Chapter 4: Isaac Reinforcement Learning

Learning Objectives

Understand the Omniverse Isaac Gym Reinforcement Learning (OmniIsaacGymEnvs) framework and how it extends Isaac Gym
Design task environments for manipulation and locomotion with full Isaac Sim fidelity
Implement curriculum learning and asymmetric actor-critic for complex robotics tasks
Deploy trained policies from Isaac Sim to real robots via the sim-to-real transfer pipeline

From Isaac Gym to OmniIsaacGymEnvs

While Isaac Gym (Chapter 2) provides blazing-fast GPU-parallel physics for RL training, it uses simplified visual rendering.

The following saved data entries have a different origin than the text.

P 1.722 1.963 9.5
P 18.005 1.963 9.5
P 0 5.018 9.474
P 3.289 5.008 9.479
P 6.577 4.992 9.49
P 9.864 4.988 9.489
P 13.151 4.992 9.49
P 16.438 5.008 9.477
P 1.648 6.48 9.504
P 4.94 6.469 9.5
P 8.222 6.46 9.5
P 11.506 6.46 9.501
P 14.788 6.469 9.5
P 18.079 6.48 9.503
P 0 9.581 9.521
P 3.29 9.58 9.525
P 6.577 9.575 9.527
P 9.864 9.572 9.527
P 13.15 9.575 9.526
P 16.437 9.58 9.524
P 1.645 11.049 9.546
P 4.935 11.047 9.546
P 8.221 11.044 9.545
P 11.506 11.044 9.545
P 14.792 11.047 9.546
P 18.082 11.049 9.546
P 6.58 23.358 9.545
P 9.863 23.36 9.545
P 13.146 23.358 9.546
P 4.932 24.821 9.533
P 8.221 24.832 9.527
P 11.506 24.832 9.528
P 14.795 24.821 9.534
P 0 14.165 9.573
P 3.29 14.166 9.574
P 6.577 14.166 9.573
P 9.863 14.166 9.574
P 13.149 14.166 9.573
P 16.437 14.166 9.573
P 1.645 15.635 9.583
P 4.934 15.637 9.581
P 8.22 15.638 9.581
P 11.506 15.638 9.581
P 14.793 15.637 9.581
P 18.082 15.635 9.583
P 0 18.756 9.59
P 3.292 18.758 9.586
P 6.58 18.764 9.582
P 9.863 18.768 9.58
P 13.147 18.764 9.581
P 16.434 18.758 9.586
P 1.645 20.224 9.576
P 4.934 20.232 9.571
P 8.22 20.238 9.569
P 11.506 20.238 9.57
P 14.792 20.232 9.571
P 18.081 20.224 9.576
P 0 23.328 9.566
P 3.304 23.331 9.558
P 16.423 23.331 9.558
P 1.655 24.79 9.554
P 18.072 24.79 9.554
F 0 27.31 10.628

A slab (FP144, charge +1, net moment 2 μB), relaxed in r2SCAN+rVV10:
145
Lattice="19.7268 0 0 0 27.5215 0 0 0 18" pbc="T T F"
P 0.001 26.986 7.474
P 4.929 2.734 7.645
P 14.798 2.734 7.643
P 3.311 4.23 7.638
P 16.417 4.231 7.637
P 1.645 11.876 7.642
P 4.934 11.877 7.649
P 14.794 11.877 7.647
P 18.082 11.876 7.642
P 0.001 13.344 7.627
P 3.289 13.344 7.632
P 6.577 13.344 7.641
P 9.863 13.346 7.644
P 13.15 13.344 7.639
P 16.438 13.344 7.631
P 1.645 16.453 7.605
P 4.934 16.454 7.612
P 8.221 16.454 7.618
P 11.506 16.454 7.616
P 14.794 16.453 7.608
P 18.083 16.453 7.603
P 0.001 17.922 7.595
P 3.29 17.922 7.599
P 6.578 17.921 7.606
P 9.863 17.921 7.607
P 13.149 17.921 7.603
P 16.438 17.922 7.596
P 1.645 21.032 7.593
P 4.939 21.032 7.595
P 8.221 21.044 7.6
P 11.506 21.044 7.598
P 14.788 21.032 7.59
P 18.083 21.032 7.591
P 0.001 22.503 7.602
P 3.292 22.499 7.594
P 6.575 22.508 7.6
P 9.863 22.511 7.6
P 13.152 22.508 7.596
P 16.435 22.499 7.59
P 1.674 25.561 7.621
P 4.93 25.636 7.62
P 8.22 25.639 7.608
P 11.507 25.639 7.607
P 14.797 25.635 7.616
P 18.054 25.561 7.619
P 3.274 27.088 7.629
P 6.574 27.105 7.615
P 9.863 27.106 7.622
P 13.154 27.105 7.612
P 16.454 27.087 7.626
P 1.649 2.747 7.669
P 8.222 2.728 7.653
P 11.505 2.728 7.653
P 18.078 2.748 7.668
P 0.001 4.208 7.691
P 6.577 4.189 7.668
P 9.863 4.194 7.664
P 13.149 4.19 7.666
P 1.645 7.307 7.666
P 4.939 7.311 7.672
P 8.22 7.308 7.676
P 11.507 7.308 7.676
P 14.788 7.311 7.671
P 18.082 7.308 7.666
P 0.001 8.776 7.658
P 3.292 8.774 7.664
P 6.581 8.779 7.671
P 9.863 8.772 7.677
P 13.146 8.779 7.67
P 16.436 8.775 7.663
P 8.221 11.879 7.657
P 11.506 11.879 7.656
P 0 0.747 9.285
P 3.304 0.402 9.729
P 6.585 0.409 9.704
P 9.864 0.402 9.718
P 13.143 0.408 9.702
P 16.423 0.399 9.727
P 4.937 1.87 9.725
P 8.229 1.87 9.73
P 11.499 1.87 9.73
P 14.791 1.869 9.722
P 3.297 5.025 9.735
P 16.43 5.026 9.733
P 0 9.602 9.746
P 1.644 11.072 9.74
P 4.931 11.073 9.748
P 14.797 11.072 9.746
P 18.083 11.072 9.74
P 0 14.18 9.713
P 3.286 14.181 9.718
P 6.574 14.183 9.726
P 9.864 14.184 9.729
P 13.154 14.183 9.724
P 16.441 14.181 9.716
P 1.643 15.649 9.703
P 4.929 15.649 9.71
P 8.219 15.649 9.716
P 11.509 15.649 9.714
P 14.798 15.65 9.707
P 18.084 15.65 9.701
P 0 18.747 9.686
P 3.289 18.749 9.688
P 16.438 18.748 9.686
P 6.578 18.751 9.695
P 9.864 18.756 9.695
P 13.15 18.751 9.691
P 1.644 20.215 9.685
P 4.933 20.216 9.688
P 8.219 20.22 9.692
P 11.509 20.22 9.689
P 14.795 20.216 9.684
P 18.082 20.215 9.683
P -0.001 23.295 9.704
P 3.3 23.303 9.691
P 6.579 23.332 9.693
P 9.864 23.339 9.691
P 13.149 23.332 9.689
P 16.427 23.304 9.687
P 1.651 24.763 9.714
P 4.928 24.79 9.704
P 8.219 24.803 9.695
P 11.509 24.803 9.694
P 14.799 24.791 9.7
P 18.076 24.764 9.714
P 1.755 1.955 9.77
P 17.97 1.954 9.768
P 0 5.037 9.769
P 6.574 5.013 9.761
P 9.864 5.009 9.759
P 13.153 5.013 9.76
P 1.655 6.498 9.761
P 4.942 6.495 9.766
P 8.221 6.476 9.766
P 11.507 6.476 9.765
P 14.785 6.496 9.765
P 18.072 6.499 9.761
P 3.288 9.603 9.752
P 6.576 9.606 9.76
P 9.864 9.606 9.765
P 13.151 9.606 9.758
P 16.439 9.603 9.751
P 8.22 11.073 9.756
P 11.507 11.073 9.754
F 0 27.246 10.526

A slab (FP144, net moment 1 μB), relaxed in r2SCAN+rVV10:
145
Lattice="19.7268 0 0 0 27.5215 0 0 0 18" pbc="T T F"
P 1.64 25.645 7.048
P 18.087 25.645 7.048
P 0 27.083 7.009
P 4.934 2.689 7.109
P 8.219 2.703 7.089
P 11.508 2.703 7.089
P 14.793 2.689 7.109
P 0 4.132 7.126
P 3.274 4.139 7.12
P 16.453 4.139 7.12
P 6.57 4.168 7.096
P 9.863 4.174 7.089
P 13.157 4.168 7.096
P 1.644 7.28 7.11
P 4.93 7.286 7.097
P 8.219 7.29 7.094
P 11.508 7.29 7.094
P 14.797 7.286 7.097
P 18.083 7.28 7.11
P 0 8.75 7.107
P 3.284 8.753 7.105
P 6.573 8.759 7.099
P 9.864 8.761 7.098
P 13.154 8.759 7.099
P 16.443 8.753 7.105
P 1.644 11.886 7.122
P 4.931 11.887 7.121
P 8.219 11.887 7.12
P 11.508 11.887 7.12
P 14.796 11.887 7.121
P 18.083 11.886 7.122
P 0 13.356 7.134
P 3.287 13.356 7.134
P 6.575 13.357 7.133
P 9.864 13.357 7.133
P 13.152 13.357 7.133
P 16.44 13.356 7.134
P 8.217 21.048 7.149
P 11.51 21.048 7.149
P 0 22.532 7.146
P 3.284 22.53 7.142
P 6.574 22.52 7.137
P 9.863 22.515 7.135
P 13.153 22.52 7.137
P 16.442 22.53 7.142
P 4.931 25.643 7.094
P 8.221 25.629 7.101
P 11.506 25.629 7.101
P 14.796 25.643 7.094
P 3.287 27.117 7.086
P 6.582 27.105 7.092
P 9.863 27.099 7.091
P 13.145 27.105 7.092
P 16.439 27.117 7.086
P 1.631 2.654 7.155
P 18.096 2.654 7.155
P 1.643 16.477 7.157
P 4.93 16.476 7.156
P 8.218 16.475 7.155
P 11.509 16.476 7.155
P 14.797 16.476 7.156
P 18.084 16.477 7.157
P 0 17.946 7.164
P 3.287 17.946 7.163
P 6.574 17.945 7.161
P 9.864 17.944 7.16
P 13.153 17.945 7.161
P 16.44 17.946 7.163
P 1.64 21.064 7.153
P 4.924 21.056 7.155
P 14.803 21.056 7.155
P 18.086 21.064 7.153
P 3.303 0.386 9.191
P 6.59 0.401 9.183
P 9.863 0.41 9.178
P 13.137 0.401 9.183
P 16.424 0.386 9.191
P 4.942 1.86 9.194
P 8.223 1.879 9.178
P 11.504 1.879 9.178
P 14.785 1.86 9.194
P 0 4.985 9.202
P 3.291 4.987 9.199
P 6.577 4.992 9.184
P 9.863 4.994 9.179
P 13.15 4.992 9.184
P 16.436 4.987 9.199
P 1.645 6.454 9.199
P 4.932 6.459 9.185
P 8.22 6.463 9.182
P 11.507 6.463 9.182
P 14.795 6.459 9.185
P 18.082 6.454 9.199
P 0 9.575 9.196
P 3.288 9.575 9.195
P 6.575 9.575 9.192
P 9.864 9.575 9.191
P 13.152 9.575 9.192
P 16.439 9.575 9.195
P 1.644 11.044 9.204
P 4.931 11.045 9.203
P 8.219 11.044 9.202
P 11.508 11.044 9.202
P 14.796 11.045 9.203
P 18.083 11.044 9.204
P 0 14.167 9.229
P 3.287 14.167 9.229
P 6.575 14.167 9.228
P 9.864 14.167 9.228
P 13.152 14.167 9.228
P 16.44 14.167 9.229
P 1.644 15.637 9.24
P 4.931 15.637 9.24
P 8.219 15.637 9.239
P 11.508 15.637 9.239
P 14.796 15.637 9.24
P 18.083 15.637 9.24
P 9.863 18.769 9.249
P 1.643 20.244 9.246
P 4.93 20.242 9.248
P 8.219 20.239 9.243
P 11.508 20.239 9.243
P 14.797 20.242 9.248
P 18.084 20.244 9.246
P 0 23.402 9.227
P 3.274 23.392 9.219
P 6.57 23.366 9.215
P 9.863 23.357 9.216
P 13.157 23.366 9.215
P 16.453 23.392 9.219
P 4.933 24.844 9.192
P 8.22 24.828 9.199
P 11.506 24.828 9.199
P 14.794 24.844 9.193
P 1.635 24.871 9.167
P 18.092 24.871 9.167
P 1.686 1.883 9.26
P 18.041 1.883 9.26
P 0 18.774 9.253
P 3.285 18.772 9.252
P 6.574 18.77 9.25
P 13.153 18.77 9.25
P 16.442 18.772 9.252
P 0 0.42 9.351
F 0 0.323 10.991

A slab (FP144, net moment 1 μB), relaxed in r2SCAN+rVV10:
145
Lattice="19.7268 0 0 0 27.5215 0 0 0 18" pbc="T T F"
P 18.083 2.836 7.474
P 1.63 2.735 7.62
P 4.93 2.716 7.599
P 8.22 2.715 7.603
P 11.51 2.716 7.599
P 14.809 2.735 7.62
P 3.287 4.189 7.616
P 6.576 4.186 7.6
P 9.864 4.186 7.6
P 13.153 4.189 7.616
P 0.029 4.261 7.625
P 16.41 4.261 7.625
P 1.648 7.324 7.621
P 4.931 7.314 7.617
P 8.22 7.31 7.614
P 11.509 7.314 7.617
P 14.792 7.324 7.621
P 18.083 7.32 7.635
P 0 8.79 7.633
P 3.294 8.792 7.626
P 6.577 8.781 7.625
P 9.863 8.781 7.625
P 13.145 8.792 7.626
P 16.439 8.791 7.633
P 1.645 11.893 7.647
P 4.933 11.894 7.645
P 8.22 11.893 7.643
P 11.506 11.894 7.645
P 14.795 11.893 7.647
P 18.083 11.893 7.649
P 1.665 25.587 7.619
P 4.934 25.625 7.639
P 8.22 25.621 7.631
P 11.506 25.625 7.639
P 14.775 25.587 7.619
P 3.285 27.084 7.621
P 6.578 27.092 7.623
P 9.862 27.092 7.623
P 13.155 27.085 7.622
P 0 13.362 7.655
P 3.289 13.363 7.654
P 6.577 13.363 7.653
P 9.863 13.363 7.653
P 13.151 13.362 7.654
P 16.439 13.362 7.655
P 1.645 16.465 7.667
P 4.933 16.464 7.666
P 8.22 16.462 7.665
P 11.507 16.464 7.666
P 14.795 16.465 7.667
P 18.083 16.466 7.667
P 0.001 17.934 7.67
P 3.289 17.933 7.669
P 6.577 17.932 7.668
P 9.863 17.932 7.668
P 13.151 17.933 7.669
P 16.439 17.934 7.67
P 1.647 21.036 7.665
P 4.936 21.031 7.663
P 8.22 21.036 7.665
P 11.503 21.031 7.663
P 14.793 21.036 7.665
P 18.083 21.035 7.664
P 0.001 22.504 7.664
P 3.295 22.501 7.661
P 6.576 22.505 7.656
P 9.863 22.505 7.656
P 13.145 22.501 7.661
P 16.439 22.504 7.664
P 18.083 25.611 7.677
P 0.005 27.071 7.655
P 16.434 27.071 7.656
P 18.083 1.546 9.277
P 3.296 0.421 9.702
P 6.586 0.419 9.701
P 9.853 0.419 9.701
P 13.144 0.421 9.702
P 1.664 1.893 9.714
P 4.944 1.885 9.683
P 8.22 1.892 9.693
P 11.496 1.884 9.683
P 14.775 1.893 9.715
P 0.009 5.044 9.724
P 3.289 5.017 9.705
P 6.576 5.004 9.692
P 9.863 5.004 9.692
P 13.151 5.017 9.705
P 16.43 5.044 9.723
P 1.659 6.504 9.709
P 4.938 6.478 9.702
P 8.22 6.472 9.698
P 11.502 6.478 9.702
P 14.78 6.504 9.709
P 18.083 6.511 9.729
P 0.002 9.598 9.727
P 3.292 9.595 9.722
P 6.577 9.59 9.72
P 9.863 9.59 9.72
P 13.148 9.595 9.722
P 16.438 9.598 9.727
P 1.648 11.065 9.733
P 4.936 11.063 9.731
P 8.22 11.059 9.728
P 11.503 11.063 9.731
P 14.792 11.065 9.733
P 18.083 11.066 9.736
P 0.001 14.171 9.75
P 3.289 14.171 9.748
P 6.576 14.17 9.748
P 9.863 14.17 9.748
P 13.151 14.171 9.749
P 16.439 14.171 9.75
P 3.302 23.324 9.749
P 6.579 23.342 9.74
P 9.861 23.342 9.74
P 13.138 23.324 9.749
P 1.657 24.795 9.715
P 4.934 24.809 9.733
P 8.22 24.813 9.726
P 11.506 24.809 9.733
P 14.783 24.795 9.715
P 0.114 0.339 9.755
P 16.326 0.339 9.756
P 1.645 15.64 9.755
P 4.933 15.64 9.754
P 8.22 15.64 9.754
P 11.507 15.64 9.754
P 14.795 15.641 9.755
P 18.083 15.641 9.755
P 6.578 18.749 9.76
P 9.862 18.749 9.76
P 0.002 18.753 9.761
P 3.29 18.751 9.759
P 13.15 18.751 9.759
P 16.438 18.753 9.761
P 1.647 20.222 9.757
P 4.935 20.22 9.756
P 8.22 20.221 9.758
P 11.505 20.22 9.756
P 14.793 20.222 9.757
P 18.083 20.222 9.756
P 0.013 23.324 9.751
P 16.427 23.324 9.751
P 18.083 24.784 9.755
F 18.084 2.562 10.526

A slab (FP144, net moment 1 μB), relaxed in r2SCAN+rVV10:
145
Lattice="19.7268 0 0 0 27.5215 0 0 0 18" pbc="T T F"
P 1.64 25.657 7.033
P 18.088 25.657 7.031
P 0 27.095 7.005
P 4.933 2.695 7.117
P 8.219 2.709 7.094
P 11.508 2.709 7.094
P 14.794 2.695 7.115
P 0 4.137 7.141
P 3.273 4.144 7.133
P 16.454 4.145 7.132
P 6.569 4.173 7.105
P 9.863 4.179 7.096
P 13.158 4.173 7.104
P 1.643 7.277 7.115
P 4.929 7.283 7.1
P 8.218 7.288 7.094
P 11.509 7.288 7.093
P 14.798 7.283 7.099
P 18.084 7.277 7.115
P 0 8.747 7.104
P 3.283 8.75 7.1
P 6.572 8.756 7.091
P 9.863 8.757 7.088
P 13.155 8.756 7.091
P 16.444 8.75 7.099
P 1.643 11.882 7.095
P 4.93 11.882 7.091
P 8.219 11.883 7.087
P 11.508 11.883 7.086
P 14.797 11.882 7.09
P 18.084 11.882 7.095
P 0 13.352 7.096
P 3.286 13.352 7.095
P 6.574 13.353 7.09
P 9.863 13.353 7.088
P 13.153 13.353 7.089
P 16.441 13.352 7.094
P 1.643 16.479 7.104
P 4.929 16.477 7.1
P 8.218 16.477 7.096
P 11.509 16.477 7.096
P 14.798 16.477 7.099
P 18.084 16.479 7.103
P 0 17.948 7.11
P 3.286 17.948 7.107
P 6.573 17.947 7.101
P 9.863 17.946 7.098
P 13.154 17.947 7.1
P 16.441 17.948 7.106
P 1.64 21.072 7.107
P 4.924 21.065 7.106
P 8.216 21.057 7.096
P 11.51 21.057 7.095
P 14.803 21.064 7.105
P 18.087 21.072 7.106
P 0 22.541 7.108
P 3.284 22.538 7.103
P 6.573 22.529 7.094
P 9.863 22.524 7.09
P 13.154 22.528 7.093
P 16.443 22.538 7.102
P 8.22 25.64 7.08
P 11.507 25.64 7.079
P 4.93 25.654 7.076
P 14.797 25.654 7.074
P 3.287 27.128 7.08
P 6.581 27.116 7.083
P 9.863 27.11 7.08
P 13.145 27.115 7.081
P 16.44 27.128 7.078
P 1.631 2.659 7.165
P 18.096 2.66 7.164
P 1.635 24.867 9.145
P 18.091 24.867 9.144
P 3.304 0.384 9.19
P 6.591 0.399 9.179
P 9.864 0.408 9.171
P 13.137 0.399 9.177
P 16.423 0.384 9.188
P 4.943 1.859 9.2
P 8.224 1.877 9.18
P 11.504 1.877 9.179
P 14.784 1.859 9.198
P 0 4.992 9.217
P 3.292 4.993 9.212
P 6.578 4.998 9.193
P 9.864 5 9.186
P 13.149 4.998 9.192
P 16.435 4.993 9.211
P 1.645 6.461 9.208
P 4.932 6.466 9.191
P 8.22 6.47 9.185
P 11.507 6.47 9.185
P 14.794 6.466 9.19
P 18.081 6.461 9.208
P 0 9.586 9.187
P 3.288 9.586 9.185
P 6.576 9.586 9.178
P 9.864 9.586 9.175
P 13.151 9.586 9.177
P 16.438 9.586 9.184
P 1.644 11.055 9.184
P 4.932 11.056 9.179
P 8.22 11.056 9.175
P 11.508 11.056 9.174
P 14.795 11.056 9.178
P 18.083 11.055 9.183
P 0 14.176 9.186
P 3.288 14.175 9.185
P 6.576 14.175 9.18
P 9.864 14.175 9.178
P 13.151 14.175 9.179
P 16.439 14.175 9.184
P 1.644 15.645 9.189
P 4.932 15.645 9.186
P 8.22 15.645 9.182
P 11.507 15.645 9.182
P 14.795 15.645 9.185
P 18.083 15.645 9.189
P 0 18.774 9.2
P 3.286 18.772 9.197
P 6.575 18.77 9.191
P 9.864 18.769 9.188
P 13.153 18.77 9.19
P 16.441 18.772 9.196
P 1.643 20.243 9.197
P 4.931 20.241 9.195
P 8.219 20.239 9.187
P 11.508 20.239 9.186
P 14.796 20.242 9.194
P 18.083 20.244 9.196
P 0 23.398 9.194
P 3.274 23.388 9.186
P 6.571 23.361 9.178
P 9.864 23.352 9.176
P 13.156 23.361 9.177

OmniIsaacGymEnvs (OIGE) combines Isaac Gym's GPU-parallel training speed with Isaac Sim's full-fidelity rendering and sensor simulation. This gives you the best of both worlds: train at thousands-of-environments scale while periodically rendering photorealistic images for vision-based policy evaluation.

OIGE is built on top of the omni.isaac.gym extension and follows the same environment interface as Isaac Gym, so if you've already built Isaac Gym environments, migrating to OIGE is straightforward. The key addition is access to USD assets, RTX rendering, and the full Omniverse ecosystem.

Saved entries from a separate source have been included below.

Si 9.028 4.016 5.459
N 0.32 10.416 5.685
Si 10.277 0.319 5.8
N 9.262 7.784 5.849
Si 7.782 6.846 5.924
N 8.066 2.702 5.971
Si 3.302 4.986 5.963
N 4.862 5.664 6.021
N 1.843 7.699 6.212
N 3.061 10.142 6.243
N 8.915 10.687 6.291
H 10.853 4.986 6.38
H 5.545 10.671 6.426
N 5.058 8.274 6.555
N 4.17 1.53 6.685
N 10.173 4.288 6.66
Si 3.346 8.52 6.798
Si 9.291 9.085 6.903
Si 4.273 11.127 6.974
N 10.731 0.855 7.339
N 2.266 5.164 7.374
Si 5.789 5.268 7.433
N 7 6.554 7.401
Si 0.356 10.644 7.392
Si 7.465 2.484 7.562
N 6.058 3.539 7.651
Si 1.814 6.791 7.744
N 7.696 9.162 7.765
Si 7.986 10.899 7.772
N 6.795 0.865 7.928
Si 6.324 8.137 7.857
N 10.756 9.29 7.965
Si 4.667 2.547 8.088
N 1.621 0.21 8.179
N 0.573 3.151 8.297
Si 10.243 3.792 8.257
N 3.156 7.685 8.326
Si 0.516 1.49 8.456
N 8.915 2.716 8.534
Si 1.948 4.059 8.636
N 4.209 10.84 8.705
N 4.896 5.538 8.85
N 3.255 3.078 8.882
N 0.575 6.953 8.952
Si 5.657 0.368 9.243
N 8.875 11.185 9.219
Si 0.234 8.608 9.316
Si 4.288 7.01 9.444
N 5.607 8.144 9.467
Si 2.591 10.964 9.46
Si 9.389 1.484 9.643
N 10.211 4.858 9.599
H 5.263 4.976 9.61
N 5.094 1.859 9.712
N 1.692 9.543 9.889
N 11.077 1.291 10.04
H 9.343 4.88 10.114
N 1.7 4.828 10.169
Si 0.238 5.738 10.214
N 6.459 10.646 10.309
Si 3.561 2.29 10.42
N 2.412 0.989 10.698
Si 8.04 11.18 10.702
Si 5.854 9.136 10.846
N 10.894 8.692 10.907
N 8.421 1.583 11.04
N 3.858 6.489 11.038
H 8.786 7.055 11.053
Si 0.64 0.867 11.447
Si 2.919 5.017 11.354
Si 1.168 9.211 11.486
N 3.673 3.475 11.701
N 11.153 6.249 11.85
Si 9.966 7.543 11.78
O 7.023 8.731 11.937
N 4.453 9.179 11.915
N 8.691 10.738 12.249
Si 3.759 7.635 12.319
N 0.955 10.669 12.32
N 2.029 7.994 12.394
Si 9.065 1.143 12.545
N 10.747 1.547 12.733
O 2.214 5.394 12.783
O 5.616 4.739 12.914
Si 1.144 6.604 12.942
Si 7.418 9.929 13.01
N 6.083 11.068 13.046
Si 4.535 3.534 13.235
N 9.619 8.165 13.338
Si 4.605 10.248 13.319
H 10.184 8.987 13.528
O 3.285 11.171 13.525
O 5.434 2.258 13.607
N 4.661 7.042 13.748
O 8.06 1.601 13.768
Si 1.742 10.738 13.83
Si 6.02 5.955 13.907
O 7.47 6.751 13.912
Si 6.498 1.135 13.996
Si 11.303 1.78 14.341
O 1.046 3.039 14.336
O 0.852 6.875 14.527
Si 8.416 7.956 14.536
O 3.557 3.727 14.554
O 0.946 0.497 14.716
O 1.652 9.383 14.666
N 7.553 9.443 14.654
N 4.83 9.53 14.897
Si 4.531 7.894 15.249
O 6.208 5.133 15.307
Si 2.24 3.297 15.421
O 6.349 0.514 15.502
Si 1.576 7.996 15.472
Si 6.264 10.169 15.64
O 3.081 7.562 15.872
O 9.126 7.839 15.982
O 2.491 1.901 16.256
O 5.687 7.386 16.302
Si 10.301 1.954 16.47
O 1.622 4.428 16.456
Si 6.393 5.957 16.688
O 10.636 5.958 16.823
O 10.46 3.497 16.893
O 0.843 8.291 16.869
O 8.819 1.54 16.97
Si 9.353 6.84 17.228
O 6.144 9.906 17.242
O 0.129 1.146 17.326
Si 0.2 4.666 17.25
O 7.905 6.078 17.275
Si 1.729 0.962 17.389
O 1.97 10.634 17.478
O 5.555 5.138 17.757
Si 1.248 9.298 18.087
Si 8.075 1.762 18.396
O 4.765 2.797 18.377
O 7.364 3.225 18.51
O 6.937 0.668 18.574
Si 5.886 10.772 18.594
Si 5.899 3.901 18.724
O 9.683 7.522 18.673
O 11.123 9.723 18.739
O 4.445 0.184 18.759
O 2.329 1.605 18.751
O 0.422 4.758 18.836
Si 3.895 1.662 19.137
O 2.158 8.441 19.151
Si 10.015 8.855 19.548
O 9.134 1.466 19.582
O 8.597 9.585 19.769
O 6.073 9.859 19.926
O 5.823 4.609 20.176
O 3.869 6.541 20.158
Si 0.721 4.889 20.411
Si 2.522 7.44 20.398
O 3.988 2.121 20.683
O 1.874 3.796 20.704
O 1.292 6.398 20.683
Si 7.407 9.859 20.847
Si 4.883 5.608 21.046
Si 9.022 0.998 21.135
O 10.64 8.739 21.053
O 10.672 4.546 21.288
O 7.708 0.06 21.434
O 10.284 0.069 21.545
Si 3.167 3.247 21.502
O 2.843 8.37 21.699
O 8.991 2.415 21.923
O 4.026 4.553 21.94
O 5.81 6.561 21.944
O 7.296 8.737 22.016
Si 10.865 9.972 22.117
Si 10.047 3.543 22.431
O 1.148 10.255 22.352
O 2.675 2.47 22.807
Si 6.822 7.417 22.862
Si 2.187 9.162 22.939
O 11.281 2.668 22.986
O 8.096 6.489 23.269
O 10.139 9.5 23.48
Si 1.406 2.934 23.664
O 9.305 4.301 23.665
O 1.445 4.618 23.729
O 1.251 8.127 23.775
O 3.669 6.545 23.992
O 3.224 9.78 24.041
Si 8.327 5.354 24.419
N 6.108 7.789 24.378
Si 2.531 5.503 24.568
H 9.519 1.814 24.718
O 1.502 1.878 24.894
O 6.913 4.765 25.007
Si 4.7 7.167 25.119
Si 9.958 9.28 25.069
O 3.346 4.238 25.177
O 8.437 8.892 25.32
Si 1.062 7.986 25.371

When to Use OIGE vs Isaac Gym

Scenario	Recommended
State-based RL (joint positions, velocities)	Isaac Gym — faster, simpler
Vision-based RL (camera images as observations)	OIGE — RTX rendering needed
Large-scale parallel training (>4096 envs)	Isaac Gym — lower overhead
Sim-to-real with visual domain randomization	OIGE — built-in randomizers
Manipulation with SDF collision checking	OIGE — PhysX 5 SDF support

Designing an RL Task in OIGE

Each OIGE task is a Python class that inherits from RLTask and defines the observation computation, action application, reward function, and reset logic. Here's a configuration and trait system for building tasks:

# rl_task_builder.py — Build an OIGE RL task configuration
"""Define and validate an OmniIsaacGymEnvs RL task configuration."""
from dataclasses import dataclass, field
from enum import Enum


class TaskType(Enum):
    """Supported RL task categories."""
    LOCOMOTION = "locomotion"
    MANIPULATION = "manipulation"
    NAVIGATION = "navigation"
    WHOLE_BODY = "whole_body"


@dataclass
class ObservationSpec:
    """Defines the observation space for an RL task."""
    joint_positions: bool = True
    joint_velocities: bool = True
    base_orientation: bool = True
    base_angular_velocity: bool = True
    base_linear_velocity: bool = True
    gravity_projection: bool = True
    previous_actions: bool = True
    target_position: bool = False
    camera_image: bool = False
    camera_resolution: tuple[int, int] = (84, 84)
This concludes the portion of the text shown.